On curvy streets in a residential neighborhood the stop signs might be 24". That's fine, drivers are going slow and they have plenty of time to notice a 24" octagonal stop sign.
On city streets they might be 30" or 36". Drivers are traveling faster and need the extra size so they see it in time to take action.
On freeway feeder roads, with cars traveling 55 or 60 MPH, the stop signs are 48" by rule.
A 12 inch high STOP stencil might seem big enough - but how close does the driver need to be to see and read 12" letters on the pavement? Probably too close to read, comprehend, and react.

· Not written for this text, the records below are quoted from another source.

First-principles data

* Cs2NaGdAt6 in Fm-3m: r2SCAN+rVV10 Weiss temperature θ_W -1.7 K
* Na4Np3PuS8 in R-3m, no. 166: r2SCAN electron effective mass m* 5.50 m₀
* CaTi2O4 in Cmcm, no. 63: r2SCAN+U Pugh's ductility index (B/G) 1.80, longitudinal sound velocity v_L 8.46 km s⁻¹, transverse wave speed c_T 4.77 km s⁻¹, mean sound speed 5.31 km s⁻¹, Debye temperature θ_D 710 K, κ_min 2.0 W m-1 K-1
* TbBi2O4I in P4/mmm, no. 123: r2SCAN zz component of the Bi electric-field-gradient tensor in its principal axis system -20.4 ×10²¹ V/m², electric field gradient asymmetry η at the bismuth nucleus 0.00, absolute value of eQV_zz/h at the bismuth nucleus 208 MHz, highest zero-field quadrupole resonance frequency of the Bi nuclei 34.6 MHz, zz component of the O electric-field-gradient tensor in its principal axis system 6.73 ×10²¹ V/m², electric field gradient asymmetry η at the oxygen nucleus 0.81
* CuMgO2 in I4_1/amd, no. 141: r2SCAN+U absolute value of eQV_zz/h at the magnesium nucleus 2.91 MHz, highest zero-field quadrupole resonance frequency of the Mg nuclei 0.842 MHz, zz component of the O electric-field-gradient tensor in its principal axis system -4.05 ×10²¹ V/m², electric field gradient asymmetry η at the oxygen nucleus 0.23, absolute value of eQV_zz/h at the oxygen nucleus 2.51 MHz, highest zero-field quadrupole resonance frequency of the O nuclei 0.745 MHz
* YCo3Ni2 in P6/mmm, no. 191: r2SCAN zz component of the Y electric-field-gradient tensor in its principal axis system 8.01 ×10²¹ V/m², electric field gradient asymmetry η at the yttrium nucleus 0.00, zz component of the Co electric-field-gradient tensor in its principal axis system -6.40 ×10²¹ V/m², electric field gradient asymmetry η at the cobalt nucleus 0.66, absolute value of eQV_zz/h at the cobalt nucleus 65.0 MHz, highest zero-field quadrupole resonance frequency of the Co nuclei 13.3 MHz
* TlBr2F in C2/m, no. 12: HSE06 calculated lowest direct bandgap 2.73 eV, bandgap calculated with spin–orbit coupling (SOC) 2.52 eV, calculated minimum direct band gap with spin-orbit coupling 2.68 eV
* HfPd9Al2 in P4/mmm, no. 123: r2SCAN number of electrons in occupied 5d states per Hf atom 2.7, normalized first moment of the occupied Hf 5d projected density of states about E_F -3.11 eV, number of electrons in occupied 4d states per Pd atom 9.3, normalized first moment of the occupied Pd 4d projected density of states about E_F -2.88 eV, number of electrons in occupied 3p states per Al atom 1.9, normalized first moment of the occupied Al 3p projected density of states about E_F -3.87 eV
* Ni2RhZn4 in I4/mmm: r2SCAN bulk modulus B 147 GPa
* EuGa2Se2S2 in Cccm, no. 66: r2SCAN+rVV10 volume 24.3 A^3/atom
* Heusler HoCu2In: r2SCAN volume-specific absorption cross-section σ_abs/V of a small sphere in H₂O (400–700 nm) 17 μm²/μm³, volume-specific absorption cross-section σ_abs/V of a small sphere in H₂O (700–1350 nm) 6.6 μm²/μm³
* Sc5RuAl4 in P4/mmm, no. 123: r2SCAN real part ε_1 of the complex permittivity for 633 nm light 2.3, imaginary part of the dielectric constant at a wavelength of 633 nm 30
* MgTi2Ir5B2 in P4/mbm, no. 127: r2SCAN NN Ir–B separation 2.15 Å, NN Mg–Ir separation 2.61 Å, NN Ti–B separation 2.61 Å
* TaMnGe in Pnma, no. 62: r2SCAN heat of formation -0.34 eV/atom
* Ag5AsSe6 in C2/m, no. 12: r2SCAN normalized first moment of the occupied Se 4p projected density of states about E_F -3.07 eV
* RhV3S6 in P-1, no. 2: r2SCAN logarithmic volume derivative of the magnetic moment 0.97, incompressibility K 80.4 GPa
* LaZnGa4 in Cmcm, no. 63: r2SCAN mean La Bader volume 22.4 Å^3, mean Zn Bader volume 16.1 Å^3, mean Ga Bader volume 19.9 Å^3
* Mg5Au4Ga in P4/mmm, no. 123: r2SCAN shear modulus 30.5 GPa, tensile modulus 81.5 GPa, Poisson's coefficient ν 0.33, ρ 9.18 g/cm³, incompressibility K 81.8 GPa, universal anisotropy factor A_U 2.6
* Sc3Cu4Ge2Si2 in Immm, no. 71: r2SCAN real part ε_1 of the complex permittivity for 633 nm light 10, imaginary part of the dielectric constant at a wavelength of 633 nm 21
* Ni4AuZn5 in P4/mmm, no. 123: r2SCAN stiffness matrix element C11 237 GPa, stiffness matrix element C12 103 GPa, stiffness matrix element C13 146 GPa, stiffness matrix element C33 171 GPa, stiffness matrix element C44 68.6 GPa, stiffness matrix element C66 67.4 GPa
* Pd14AgTe in Amm2, no. 38: r2SCAN net spin magnetisation including spin-orbit coupling 1.92 μB per formula unit
* LiBa3OsO6 in R-3c, no. 167: r2SCAN heat of formation -2.39 eV/atom
* PtTiS4 in P2/m, no. 10: r2SCAN+rVV10 electron effective mass perpendicular to the bc plane 0.42 m₀, electron effective mass along the b axis 0.88 m₀, electron effective mass along c 3.6 m₀
* NaPb2InI6 in R3, no. 146: r2SCAN+rVV10 zz component of the Na electric-field-gradient tensor in its principal axis system 0.055 ×10²¹ V/m², electric field gradient asymmetry η at the sodium nucleus 0.00, absolute value of eQV_zz/h at the sodium nucleus 0.138 MHz, highest zero-field quadrupole resonance frequency of the Na nuclei 0.069 MHz, zz component of the In electric-field-gradient tensor in its principal axis system 1.07 ×10²¹ V/m², electric field gradient asymmetry η at the indium nucleus 0.00
* Nb5Ge3C in P63/mcm: r2SCAN bulk modulus B 194 GPa
* Ti2NiIrCu2Ga2 in P-4m2: r2SCAN NN Cu–Ga separation 2.54 Å, NN Ni–Ga separation 2.54 Å, NN Ti–Cu separation 2.58 Å, NN Ti–Ni separation 2.58 Å, NN Ti–Ir separation 2.61 Å
* Al19CrO30 in P1, no. 1: r2SCAN+U stiffness matrix element C45 3.2 GPa, stiffness matrix element C46 2.5 GPa, stiffness matrix element C56 20.5 GPa
* Rb2CuVBr6 in P-3m1: r2SCAN+U+rVV10 density of states at the Fermi level 0.14 per eV per atom
* NiPd2Sb2 in Ibam, no. 72: r2SCAN (remark: metallic, and in good metals electrons carry most of the heat) Pugh's ductility index (B/G) 2.93, longitudinal sound velocity v_L 4.19 km s⁻¹, transverse wave speed c_T 2.03 km s⁻¹, mean sound speed 2.28 km s⁻¹, Debye temperature θ_D 260 K, κ_min 0.67 W m-1 K-1
* anticotunnite Rb2S: r2SCAN+rVV10 zz component of the S electric-field-gradient tensor in its principal axis system 0.78 ×10²¹ V/m², electric field gradient asymmetry η at the sulfur nucleus 0.78, absolute value of eQV_zz/h at the sulfur nucleus 1.31 MHz, highest zero-field quadrupole resonance frequency of the S nuclei 0.720 MHz
* CaYRhPd in P4mm, no. 99: r2SCAN interband part of Im ε(ω) at a photon energy of 3 eV 6.9, interband part of Im ε(ω) at a photon energy of 5 eV 7.5
* Ta4Co5Sb5 in I-4, no. 82: r2SCAN hole effective mass in the ab plane 3.4 m₀, hole effective mass along c 1.6 m₀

Words painted on pavement need to be bigger than many people realiz. 12" wording is a great size for the VISITOR stencil at the entrance to a parking space. Drivers are going maybe 10 MPH and looking for an empty space. Their attention is focused. They can read a 12" stencil.
But a 12" STOP at an intersection in a parking lot is way too small. Heck, 24" letters are too small in my opinion, but acceptable for some situations. The minimum letter size I use for STOP stencils in a lot is 36", and larger is better.
Just for a mental image, think of the DRIVE THRU wording at a McDonald's - those letters are 34" high, and they aren't really very big, just big enough for a driver who has paused in the parking lot and looking for the drive through lane. Think of the STOP legends in a Wal Mart parking lot. They are 96" high. That might be overkill, but Wal Mart wants them big to reduce their liability in case someone sues them over a fender bender.
I think, if a line painting contractor has only one STOP stencil in his kit, it should be 36" or 42". Your customers and their customers will be better off, and that makes you look good.
Remember - pavement marking is communication. It should be easy to read and understand.